### TASK DESCRIPTION
Repeat the lines from the line with "E_relax after vertical transition (-1" to the line with "DFT-PBEsol | ε(0) 9.4 |" in the listing below, keeping both end lines and adding nothing.
(DATA SHOWN)
S on O's site near the interface of amorphous Al2O3 on monolayer MoS2, a-Al2O3 side, 1.0 Å from interface 1, site with 3 Al nearest neighbors
functional: HSE06+D3(BJ)
remark: one site in one model; a metastable level; includes a wider rearrangement of the stack; not converged with the cell's size; this method missed its lab check; includes rebonding
vertical level above valence band of monolayer MoS2 (charge +2 to +1): 1.79 eV
E_relax after vertical transition (+2 → +1): 0.92 eV
total mass-weighted displacement, +2/+1: 9.4 amu^½ Å

an O dangling bond (backed by one Si) near the interface of amorphous SiO2 on monolayer MoS2, 0.5 Å into the amorphous SiO2 from interface 1
functional: HSE06+D3(BJ)
remark: one site in one model; a metastable level; includes a wider rearrangement of the stack; not converged with the cell's size; this method missed its lab check; includes rebonding
vertical level above valence band of monolayer MoS2 (charge 0 to -1): 1.62 eV
E_relax after vertical transition (0 → -1): 0.84 eV
vertical level above valence band of monolayer MoS2 (charge -1 to 0): 0.23 eV
E_relax after vertical transition (-1 → 0): 0.55 eV
total mass-weighted displacement, 0/-1: 73.9 amu^½ Å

First-principles data

| Formula | Symmetry | System | experiment | Functional | Result |
|---|---|---|---|---|---|
| tetragonal strontium tungstate | - | - | static permittivity = 8.1 (scheelite, ceramic, microwave frequency) | DFT-PBEsol | ε(0) 9.4 |
| orthorhombic MgHfFe2Pt2 | Imm2 | - | - | MACE-MPA-0 (machine-learned potential) | G_H 69.61 GPa; aggregate Young's modulus Y (VRH) 184.2 GPa |
| trigonal Ru3PtNi3Ge4 | P3m1 | (0001) plane strained biaxially by -1.5% | - | DFT-PBEsol | unit-cell parameter a 3.949 Å; c-axis length 11.03 Å; theoretical density 10.75 g/cm³; mean nearest-neighbour distance 2.401 Å; minimum first-shell distance around Ge 2.282 Å; distance from germanium to the furthest atom in its first coordination sphere 2.807 Å |
| trigonal ordered Sn0.2Si0.8C | P3m1 | - | - | MACE-MPA-0 (machine-learned potential) | C44 103.7 GPa |
| hexagonal Pb2SiC | P-6m2 | - | - | rev-vdW-DF2 | electronic DOS in a window of about ±0.2 eV centered on the Fermi energy 0.692 states/eV per atom |
| tetragonal Hf2ZrCN2 | I4/mmm | - | - | DFT-PBE | electronic DOS in a window of about ±0.2 eV centered on the Fermi energy 0.246 states/eV per atom |
| K3GaSe3 | P21/c | - | - | DFT-PBE | unit-cell parameter a 8.193 Å; unit-cell edge length b 13.37 Å; c-axis length 10.56 Å; theoretical density 3.079 g/cm³; mean nearest-neighbour distance 2.814 Å; β (conventional cell) 127.8 degrees |
| monoclinic AgCu7O4 | P2/m | - | - | DFT-r2SCAN | computed E_g 0.75 eV |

Calculated properties

hexagonal platinum disulfide (#186), 2D form, 1 layer / sX-LDA / share of 589 nm light that the free film absorbs: 0.147 % / share of 193 nm light that the free film absorbs: 3.565 %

{"formula": "the aqueous cleavage of the Si-O bond of Si(OH)3-OZr(OH)3 (a cluster model of a silicate of Zr) by water (helped by H3PO4)", "case": "3 further explicit waters, etchant at 1 mol/L, associative path", "xc": "r²SCAN-D4/SMD//B3LYP-D4", "remark": "this method missed its lab check; in ωB97M-V/SMD it lies below a neighboring minimum, so is no barrier from that side; includes the metal's uptake of water; the metal may hold too few waters; forms with a further bridge, which can be much lower, were left out", "ΔG‡(TS2, H transfer) measured from the separated reactants at 25 °C [kJ mol⁻¹]": -4.0}
{"formula": "the aqueous cleavage of the Si-O bond of Si(OSiH3)(OH)2-OSiH3 (a cluster model of SiO2) by HF with H3PO4", "case": "3 further explicit waters, etchant at 1 mol/L, its parts already together, associative path", "xc": "ωB97M-V/C-PCM//B3LYP-D4", "remark": "this method missed its lab check; in ωB97M-V/SMD it lies below a neighboring minimum, so is no barrier from that side", "ΔG‡(TS2, H transfer) measured from the separated reactants at 25 °C [kJ mol⁻¹]": 48.4}
{"formula": "the aqueous cleavage of the B-O bond of B(OH)2-OSi(OH)3 (a cluster model of borosilicate glass) by HF with H3O⁺", "case": "3 further explicit waters, etchant at 1 mol/L, its parts already together, associative path", "xc": "ωB97M-V/SMD//B3LYP-D4", "remark": "this method missed its lab check; in ωB97M-V/SMD it lies below a neighboring minimum, so is no barrier from that side", "ΔG‡(TS2, H transfer) measured from the separated reactants at 25 °C [kJ mol⁻¹]": 10.0}
{"formula": "aqueous cleavage of the Si-O bond of SiF2-O in the ring SiF2O(SiH2O) (a cluster model of strained SiO2) by water", "case": "3 further explicit waters, in pure water, associative path", "xc": "PBE0-D3(BJ)/SMD//B3LYP-D4", "remark": "this method missed its lab check; in ωB97M-V/SMD it lies below a neighboring minimum, so is no barrier from that side", "ΔG‡(TS2, H transfer) measured from the separated reactants at 25 °C [kJ mol⁻¹]": -41.5, "TS3 free energy vs. free reactants (H transfer with Si-O bond rupture, 25 °C) [kJ mol⁻¹]": -47.9}
{"formula": "aqueous cleavage of the Si-N bond of Si(NH2)3-NH2 (a cluster model of silicon nitride) by HO2⁻ (keeping its O-O bond)", "case": "3 further explicit waters, etchant at 1 mol/L, associative path", "xc": "r²SCAN-D4/SMD//B3LYP-D4", "remark": "this method missed its lab check; in ωB97M-V/SMD it lies below a neighboring minimum, so is no barrier from that side", "ΔG‡(TS2, H transfer) measured from the separated reactants at 25 °C [kJ mol⁻¹]": 22.8}
{"formula": "the aqueous cleavage of the Si-Si bond of SiH(SiH3)2-SiH3 (a cluster model of silicon) by water", "case": "3 further explicit waters, in pure water, direct path with no adduct", "xc": "ωB97M-V/SMD//B3LYP-D4", "remark": "this method missed its lab check; in ωB97M-V/SMD it lies below a neighboring minimum, so is no barrier from that side", "ΔG(separated reactants → TS2) at 25 °C with 2 H transfers in TS2 [kJ mol⁻¹]": 129.6}
{"formula": "silicon nitride Si-N hydrolysis (aqueous, H2PO4⁻-assisted, cluster model Si(OH)3-N(SiH3)2)", "case": "3 further explicit waters, etchant at 1 mol/L, associative path", "xc": "PBE0-D3(BJ)/SMD//B3LYP-D4", "remark": "this method missed its lab check; in ωB97M-V/SMD it lies below a neighboring minimum, so is no barrier from that side", "ΔG(separated reactants → TS2) for Si–N bond cleavage with transfer of hydrogen at 25 °C [kJ mol⁻¹]": 61.2}
{"formula": "Si(OH)3-OSiH3 + HF2⁻ + NH4⁺ reaction (aqueous, Si-O cleavage, SiO2 cluster model)", "case": "3 further explicit waters, etchant at 1 mol/L, its parts already together, associative path", "xc": "ωB97M-V/SMD//B3LYP-D4", "remark": "this method missed its lab check; in ωB97M-V/SMD it lies below a neighboring minimum, so is no barrier from that side", "ΔG‡(TS2, H transfer) measured from the separated reactants at 25 °C [kJ mol⁻¹]": 32.2}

Fr2YbInI6 (space group Fm-3m) was studied in HSE06 hybrid DFT, where its theoretical energy gap equals 0.00 eV.
Within HSE06 hybrid DFT, Li₂NpTiS₄ (space group P2/m) is found to have a theoretical energy gap of 0.16 eV.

First-principles data

We ran DFT (r2SCAN) on a Sn–S defect pair (SnHf–SO) in monoclinic HfO2 (remark: a level of S_O–Sn_Hf may be missing) and found that its metastable (5+/4+) defect level above the top of the valence band is -0.35 eV, its metastable (4+/3+) defect level above the top of the valence band is 1.19 eV, its metastable (3+/2+) defect level above the top of the valence band is 0.28 eV, its metastable (2+/+) defect level above the top of the valence band is 1.47 eV, its metastable (+/0) defect level above the top of the valence band is 0.57 eV and its metastable acceptor ionization energy (0/-) is 4.10 eV.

First-principles data

formula & symmetry & case & theory & CBM depth below vacuum [eV] \\
\hline
AlScN$_{2}$(11$\bar{2}$0) slab & P3m1, trigonal & 10.0 Å film & HSE06 & 1.8 \\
Ga2Cu2STe3 (space group C2), +1% biaxial strain in the (001) plane
functional: DFT (r2SCAN)
remark: without LO-TO splitting
top optical phonon: 293 cm⁻¹

HfCuZn6 (space group P4/mmm)
functional: DFT (PBEsol)
remark: without LO-TO splitting
top optical phonon: 210 cm⁻¹

SnZr2Ba3O9 (space group P-3m1)
functional: PET-OMAD-S (machine-learned potential)
remark: without LO-TO splitting
top optical phonon: 760 cm⁻¹

rock-salt indium arsenide, +2% biaxial strain in the (001) plane, other dimensions held
functional: hybrid DFT (HSE06)
remark: without LO-TO splitting
top optical phonon: 118 cm⁻¹
experiment: unstrained InAs (zinc blende, F-43m): highest zone-centre phonon = 217.3 cm⁻¹ (300 K, Raman)

Zn2PbBeS4 (space group I-42m)
functional: PET-OMat-S (machine-learned potential)
remark: without LO-TO splitting
top optical phonon: 496 cm⁻¹

WTi3C2As2 (space group P3m1)
functional: DFT (PBEsol)
remark: without LO-TO splitting
top optical phonon: 656 cm⁻¹

Pb2HgZnTe4 (space group Pmm2)
functional: PET-OMAD-S (machine-learned potential)
remark: doubtful: it relaxed to a cell whose proportions differ from the given one's by over 8%; without LO-TO splitting
top optical phonon: 169 cm⁻¹

Ga3Co4Mn (space group R-3m)
functional: DFT (PBEsol)
remark: without LO-TO splitting
top optical phonon: 269 cm⁻¹

Ga3InSb4 (space group Amm2)
functional: PET-OMAD-S+D3(BJ) (machine-learned potential)
remark: without LO-TO splitting
top optical phonon: 218 cm⁻¹

HfSnGe2O8 (space group Cmmm)
functional: DFT (r2SCAN)
remark: without LO-TO splitting
top optical phonon: 820 cm⁻¹

In2Pt2CdMg (space group P-4m2), -2% biaxial strain in the (001) plane
functional: PET-OMAD-S (machine-learned potential)
remark: without LO-TO splitting
top optical phonon: 242 cm⁻¹

InAg2PdCo (space group P3m1), +2.4% biaxial strain in the (0001) plane
functional: MACE-MPA-0 (machine-learned potential)
remark: without LO-TO splitting
top optical phonon: 171 cm⁻¹

Mg3BaS4 (space group P63/mmc), on the lattice of BaMg3Se4
functional: DFT (PBEsol)
remark: without LO-TO splitting
top optical phonon: 312 cm⁻¹

V4MoHf (space group F-43m)
functional: hybrid DFT (HSE06)
remark: without LO-TO splitting
top optical phonon: 320 cm⁻¹

GaSeBr (space group P21/m)
functional: r²SCAN+D3(BJ)
remark: without LO-TO splitting
top optical phonon: 331 cm⁻¹

Hg5CdS2Se4 (space group P1), +1% biaxial strain in the (001) plane
functional: PET-MAD-S 1.6 (machine-learned potential)
remark: without LO-TO splitting
top optical phonon: 251 cm⁻¹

Computed values

compound  space group  case  theory  result
In$_2$Ga$_2$O$_3$(AsO$_4$)$_2$  #150  -  r2SCAN+rVV10  shear modulus 48 GPa; Young's modulus 123 GPa
NaLiLa4Co2O12  P21/c  -  hybrid DFT (HSE06)  calculated band gap 1.89 eV
WSi  #129  (001) surface plane  RPBE  adsorption energy of whole CO in RPBE -0.46 eV
Sr$_3$Al$_2$Si$_3$O$_{12}$  #230  -  DFT (r2SCAN)  formation energy -3.21 eV/atom
Sr$_6$CrTi$_5$IrV$_{11}$O$_{48}$  #1  -  DFT (r2SCAN)  formation energy -2.84 eV/atom
Li$_7$MgGa$_3$Al$_4$O$_{15}$  #12  -  DFT (r2SCAN)  formation energy -2.64 eV/atom
Y$_7$TiGeW$_7$O$_{32}$  #1  -  r2SCAN+U  shear modulus 68 GPa; Young's modulus 175 GPa
CoFeV5N7  P3m1  neutral N vacancy  DFT (r2SCAN)  change of the net moment by a vacancy 2.11 μB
Q: What does PBE+U give for Cd2MnO3 [Immm, #71]?
A: The E_form is -1.5 eV per atom.

Task: estimate the DFT-r2SCAN result for WMoO6 [P4/mmm, #123].
Answer: E_form -2.1 eV per atom

Q: What does DFT (LDA) give for WMoP2Br2 [P-6m2, #187] (remark: doubtful: it includes the strain energy of another functional's geometry)?
A: The E_form is -0.2 eV per atom.

Q: What does PBE+U give for AgNiF4 [P2_1/c, #14]?
A: The E_form is -1.9 eV per atom.

Q: What does rev-vdW-DF2 give for WSeS [P-3m1]?
A: The E_form is -0.7 eV per atom.

Task: estimate the DFT-PBE result for Nb2SeC [Imm2, #44] (remark: doubtful: it includes the strain energy of another functional's geometry).
Answer: E_form -0.4 eV per atom

Task: estimate the rVV10 result for Sn5Ge3O8 [Cm, #8].
Answer: E_form -1.3 eV per atom

Q: What does DFT-PBE give for TmNiB2 [Pnma]?
A: The E_form is -0.5 eV per atom.

Task: estimate the revPBE+D3(BJ) result for SrMg2F6 [P-3m1].
Answer: E_form -3.5 eV per atom

Q: What does DFT-r2SCAN give for Na2BiNbO6 [R3, #146] (remark: doubtful: it includes the strain energy of another functional's geometry)?
A: The E_form is -2.0 eV per atom.

Q: What does PBE+U give for Na2Cr3TaO8 [R-3m]?
A: The E_form is -2.5 eV per atom.

Task: estimate the rVV10 result for B2Al4N3Sb3 [P3m1].
Answer: E_form 0.0 eV per atom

Ru (hcp) bicrystal with a (1 1 -2 11) symmetric tilt boundary, rotation axis [1-100] / r2SCAN (remark: not checked against measurements) / W_sep (to plain, relaxed crystal faces): 4.35 J/m2 / ideal brittle fracture energy of the perfect lattice on the GB planes: 6.46 J/m2
aqueous cleavage of the Si-O bond of Si(OPO(OH)2)(OSiH3)2-OSiH3 (a cluster model of SiO2) by F⁻, 3 further explicit waters, etchant at 1 mol/L, associative path / ωB97M-V/SMD//B3LYP-D4 (remark: this method missed its lab check) / activation free energy at 25 °C (largest rise from the reactants or any earlier minimum): 24.1 kJ mol⁻¹ / log10 of the pseudo-first-order Eyring rate constant per bond in s⁻¹ at 25 °C and 1 mol/L etchant: 8.6
unmodified copper (111), ordered monolayer of the amine C4H11N (R-NH2 → RNH2*, R = butyl), 4.55 molecules per nm², 1 per cell / rev-vdW-DF2 / no. of gauche bonds in tails: 0 per cell / mean number of adsorbate–substrate bonds: 1 per molecule / bond distance between the adsorbate N and the surface Cu: 2.18 Å
reaction Ru(chd)(CO)3* → Ru(chd)(CO)2* + CO* on Ru/Si-terminated CsCl-type RuSi(110) precovered with 12.9 Si per nm², 1.7 nm² cell, chd: 1,3-cyclohexadiene / optB88-vdW//rev-vdW-DF2 (remark: the same calculation in rev-vdW-DF2 missed its lab check on clean surfaces' barriers; the clean surface's value is doubtful; it binds differently on the clean surface) / coverage-induced shift of the transition-state energy from its clean-surface value, both relative to the gas phase: 0.66 eV
clean Si(111)-2×2 with adatoms, band of the rock of SiH2 bonded to Cl and Si (mixed with the motion of the slab's own bonds; one mode per cell) at the reacting site after the step SiH2Cl2(g) → SiH2Cl* + Cl* (at an adatom and the nearest rest atom (bare Si and bare Si)), 1.5 nm² cell / r2SCAN+rVV10 (remark: the product may have lower forms) / participation of the named motion in the band: 71 %
CH3OH* → CH3O* + H* on Mo(110) precovered with 7.1 F/nm², 1.12 nm² cell / harmonic transition-state theory on rev-vdW-DF2 (remark: this method missed its lab check on clean surfaces' barriers; the barrier may be too high, as the path starts above the reactants' lowest state; the layer rearranges into a higher form than its reference, and a lower one may exist; any barrier to entering the layer is left out) / log10 of the reactive uptake coefficient at 300 °C, excluding site blocking by the layer: -0.3
ZrSiO4 (I41/amd), Ti on Zr's site / r2SCAN with HSE06 band edges (remark: such peaks were too low in GaN; this method missed its lab check on levels) / photoluminescence peak energy for radiative recombination of a valence-band hole with the defect in charge state -1: 3.39 eV
cadmium sulfide (CdS) (P63mc, #186), I2-type BSF on (0001), under 3% compressive strain along the plane's normal, counting the work against that constant stress / LDA on r2SCAN geometries (remark: not checked against measurements) / planar fault energy: 5.8 mJ/m²
NH adlayer on the Si-terminated ZrSi2(021) surface (c < a < b), 0.92 nm² cell / optB88-vdW//rev-vdW-DF2 (remark: not checked against measurements) / average formation energy per adsorbate with respect to NH3 and H2 gases, 1.1 adsorbates/nm²: -1.09 eV / average formation energy per adsorbate with respect to NH3 and H2 gases, 4.4 adsorbates/nm²: -0.89 eV / average formation energy per adsorbate with respect to NH3 and H2 gases, 6.6 adsorbates/nm²: -0.79 eV
formation of C3H5⁻ (allyl anion) and neutral Pd by DEA to gaseous Pd(allyl) / B2GP-PLYP-D3(BJ)//ωB97X-D3(BJ) (remark: not checked against measurements) / thermochemical threshold Eth(0 K): 1.31 eV
amorphous gallium-zinc oxide (5:1 Ga:Zn), O atom (bonded to 2 Ga and 1 Zn at 1.87 to 1.88 Å), defect-free, quenched sample 2 / r2SCAN (remark: such values missed their lab check; a learned potential made the glass) / ¹⁷O NMR quadrupolar coupling parameter C_Q: 5.41 MHz / quadrupole asymmetry parameter η: 0.31
splitting of Ti(CH3)F3* into TiF3* and CH3* on the Al3Ti(110) surface with aluminum as the outermost layer / harmonic transition-state theory on r2SCAN+rVV10//rev-vdW-DF2 (remark: the same calculation in rev-vdW-DF2 missed its lab check on barriers; may include the slab's own magnetism) / log10 of the reverse rate coefficient in s⁻¹ per surface site at 300 °C, for unit coverages of the reacting species: 9.8
polar orthorhombic (Pca21) HfO2 with Sr on 3.12% of the cation sites and compensating vacancies on 1.56% of the O sites, stress-free, one quasi-random Hf31SrO63 cell / r2SCAN (remark: not checked against measurements) / BH: 210 GPa / VRH shear modulus: 110 GPa
gaseous Mo(cod)(CO), name: carbonyl(1,5-cyclooctadiene)molybdenum / ωB97M-V//ωB97X-D3(BJ) / electronic energy of the triplet state with respect to the singlet state: 0.17 eV
gas-phase reaction Ti(OMe)3(OiPr) → Ti(OH)(OMe)3 + propene / r2SCAN-D4//PBE0-D3(BJ) (remark: not checked against measurements) / ΔH_rxn at 298 K: 75.7 kJ mol⁻¹
wurtzite gallium nitride (P63mc, #186), Cd-on-Ga substitution paired with H at an interstitial site, charge 0, Cs symmetry, local vibrational mode: the highest of 4, mainly a stretch of N-H / r2SCAN / ω_harm: 3310 1/cm / harmonic LVM frequency ω after D-for-H substitution at the defect: 2415 1/cm / harmonic LVM frequency for ¹⁵N instead of ¹⁴N at one nitrogen located 1.02 Å from the defect hydrogen: 3303 1/cm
(End DATA SHOWN)
### YOUR SOLUTION
E_relax after vertical transition (-1 → 0): 0.55 eV
total mass-weighted displacement, 0/-1: 73.9 amu^½ Å

First-principles data

| Formula | Symmetry | System | experiment | Functional | Result |
|---|---|---|---|---|---|
| tetragonal strontium tungstate | - | - | static permittivity = 8.1 (scheelite, ceramic, microwave frequency) | DFT-PBEsol | ε(0) 9.4 |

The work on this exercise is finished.